The USWNT had entered this FIFA window on a 13-game winning streak, including a CONCACAF W Championship run that saw them avoid conceding even a single goal, but a 2-1 loss to England was followed by a lethargic performance against a Spanish side that was missing many top players after much of the squad said they would no longer play for head coach Jorge Vilda.
To find the last time the USWNT fell in two straight games, you have to go all the way back to the Jill Ellis era, and far into it. At the 2017 SheBelieves Cup, they fell to a 1-0 loss to England, who got their winner in the 89th minute. That lead into arguably the worst loss of Ellis’ tenure, a 3-0 capitulation against France in the USWNT’s final visit to RFK Stadium.

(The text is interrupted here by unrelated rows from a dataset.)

First-principles data

Compound  Symmetry  Theory  R at λ = 450 nm [%]  R at λ = 550 nm [%]  R at λ = 633 nm [%]  R at λ = 650 nm [%]
Ca₂LaSb₂  No. 164  r2SCAN+rVV10  30  37  31  30
Y₄N₃S  No. 166  r2SCAN meta-GGA  18  9  12  20
YMg₄Pd₂  No. 136  r2SCAN meta-GGA  60  63  68  70
HfNbB₂  No. 38  r2SCAN meta-GGA  42  47  52  52
ScZn₂Al  No. 38  r2SCAN meta-GGA  55  59  59  60
YPt₂B₂C (yttrium platinum borocarbide)  No. 139  r2SCAN meta-GGA  41  38  38  39
SrMgIn₁₁  No. 12  r2SCAN meta-GGA  85  84  83  83
ZrPd9Al2  P4/mmm  r2SCAN meta-GGA  63  63  59  58
BaLaPd2In4  Amm2  r2SCAN meta-GGA  56  55  54  53
Nb2CSe2  R-3m  r2SCAN+rVV10  41  36  39  41
Hf6BBi2  P-62m  r2SCAN meta-GGA  47  54  53  53
Mg₄Rh₇P₆  No. 229  r2SCAN meta-GGA  54  56  57  56
Ni2AuAl  Pmmn  r2SCAN meta-GGA  49  53  57  57
Mn₂WGe  No. 139  r2SCAN meta-GGA  52  59  57  57
Y3Zn4Sn2  C2/m  r2SCAN meta-GGA  46  48  52  52
YRh3Ge2  P6/mmm  r2SCAN meta-GGA  40  59  68  67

Simulation summary

HSE06 on r²SCAN geometries predicts that a Zn atom (with a share of the trapped electrons; neighbours O at 1.99, 1.99 and 2.19 Å; nearest metal In at 2.55 Å; 1.61 Å from the defect) at an O vacancy holding one H (charge -1; as H on metal; the missing O was bonded to 3 In and 1 Zn; nearest metals Zn at 1.6 Å, In at 1.9 Å, In at 2.4 Å, In at 2.4 Å and Ga at 3.5 Å) in amorphous form of InGaZnO4 (remark: such values missed their lab check; a learned potential made the glass; metals trap two of the electrons, and in HSE06 such forms are almost never as stable as charge +1) has a quadrupole coupling C_Q of ⁶⁷Zn of 27.6 MHz and a field-gradient asymmetry η of 0.41.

First-principles data

Crystal, Theory, Remark, Binding energy of the free neutral atom to the sheet (positive if bound) [eV]
an adatom of Bi on free-standing monolayer 2H-MoSe2, r2SCAN+rVV10, not checked against measurements, 0.33
interstitial C inside the layer in free-standing monolayer 1T-PtSe2, r2SCAN+rVV10, the same atoms are lower as another defect; not checked against measurements, 3.80
freestanding 1T-PtS₂ monolayer with one K adatom, r2SCAN+rVV10, not checked against measurements, 2.35
extra N atom on the S side of free-standing Janus monolayer MoSSe in the 2H phase, HSE06, the same atoms are lower as another defect; not checked against measurements, 0.89
"single S interstitial in the interior of a freestanding, 2% biaxially compressed 2H-WS₂ monolayer", HSE06, the same atoms are lower as another defect; not checked against measurements, -5.45
Ti_ad on free-standing ML β-As, r2SCAN+rVV10, depends on the cell's size; not checked against measurements, 3.88
C interstitial within a freestanding 2H-MoS₂ monolayer, HSE06, the same atoms are lower as another defect; not checked against measurements, 2.63
interstitial Li inside the layer in free-standing monolayer 2H-MoTe2, rev-vdW-DF2, the same atoms are lower as another defect; not checked against measurements, 0.09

{"formula": "γ-Si3N4", "sg": "Fd-3m", "xc": "PBEsol", "remark": "doubtful", "hole effective mass (harmonic mean over directions) [mₑ]": 0.762}
{"formula": "zircon-type ZrSiO₄", "case": "-0.75% (001) biaxial strain", "xc": "PBEsol", "hole effective mass (harmonic mean over directions) [mₑ]": 2.198, "E(ε) − E(0) [meV/atom]": 1.662, "mean in-plane normal stress in the tension-positive convention [GPa]": -2.932}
DFT results

silicon at the Σ19 (116)[1-10] symmetric tilt boundary of body-centered cubic Mo (one impurity atom per 0.61 nm²) was studied in RPBE (remark: only its sign in r2SCAN was checked against measurements), where its Rice-Wang strengthening energy per solute atom (positive = strengthening, negative = embrittling), solute in its most stable site on either fracture surface equals -0.08 eV. F at the hcp Ru Σ13 (31-40)[0001] symmetric tilt boundary (one impurity atom per 0.83 nm²) was studied in RPBE (remark: only its sign in r2SCAN was checked against measurements; the host has moments that may be an artifact), where its Rice-Wang strengthening energy per solute atom (positive = strengthening, negative = embrittling), solute in its most stable site on either fracture surface equals -3.76 eV. Al at the Σ3 (111)[1-10] symmetric tilt grain boundary in fcc Cu (one solute atom per 0.66 nm²) was studied in DFT (PBEsol) (remark: only its sign in r2SCAN was checked against measurements), where its Rice-Wang strengthening energy per solute atom (positive = strengthening, negative = embrittling), solute in its most stable site on either fracture surface equals -0.18 eV. substitutional Mn at the Ru site of the Σ5 (310)[001] symmetric tilt grain boundary in CsCl-type RuAl (one impurity atom per 0.84 nm²) was studied in r2SCAN meta-GGA (remark: not checked against measurements; the host has moments that may be an artifact), where its Rice-Wang strengthening energy per solute atom (positive = strengthening, negative = embrittling), solute in its most stable site on either fracture surface equals -1.02 eV, its change in work of separation per area, solute in the most favourable surface site on either side of the fracture equals -0.19 J/m^2 and its E(solute at its most stable site on either fracture surface) − E(solute substituted in bulk RuAl) equals -1.42 eV. titanium impurity at the CSL Σ5 (310)[001] symmetric tilt boundary in fcc rhodium (one impurity atom per 0.91 nm²) was studied in RPBE (remark: only its sign in r2SCAN was checked against measurements), where its Rice-Wang strengthening energy per solute atom (positive = strengthening, negative = embrittling), solute in its most stable site on either fracture surface equals -0.16 eV. Within r2SCAN meta-GGA, Co substituting for Al at the Σ3 (111)[1-10] symmetric tilt grain boundary in CsCl-type RhAl (one solute atom per 0.61 nm²) (remark: not checked against measurements; the fracture surfaces are metastable) is found to have a Rice-Wang ΔW_sep per solute, no solute migration to a better surface site after cleavage (< 0 embrittling) of 0.55 eV, a ΔW_sep per unit area, no solute redistribution after cleavage of 0.14 J/m^2 and a free-surface segregation energy ΔE_seg^FS in RhAl, relative to the solute on a substitutional bulk site, with the solute where cleavage leaves it (negative = segregation favored) of 0.29 eV. substitutional Sb on Si sites at the (111) twin boundary of MnP-type NiSi (one impurity atom per 1.14 nm²) was studied in RPBE (remark: not checked against measurements; the cut leaves faces that lie above the crystal's plain ones), where its Rice-Wang ΔW_sep per solute, no solute migration to a better surface site after cleavage (< 0 embrittling) equals -1.44 eV.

Vlatko Andonovski, who had entered this pair of games having lost just twice in 49 games (41W-6D-2L) since being appointed USWNT boss, will be hoping for a similar turnaround that the 2017 team showed.
Inflection point
After the loss to France, the USWNT went on a 27-game unbeaten run, winning 25 times. Ellis turned away from some unsuccessful tactical ideas after those losses, and while the team did lose to high-level European opposition before the 2019 World Cup (France won a January 2019 friendly 3-1 in Le Havre), momentum and cohesion within the program had clearly shifted in a positive direction throughout 2018.
While the USWNT entered this window short-handed due to injuries to many regulars, and also had the emotional toil of the Yates investigation to work through, some patterns — an inability to truly control the midfield in possession, and leaving too much space in defensive transition among them — predate those issues.
With the 2023 World Cup less than a year away, Andonovski has good cause to examine whether this is just a blip, or if this is his version of that critical moment in the Ellis era.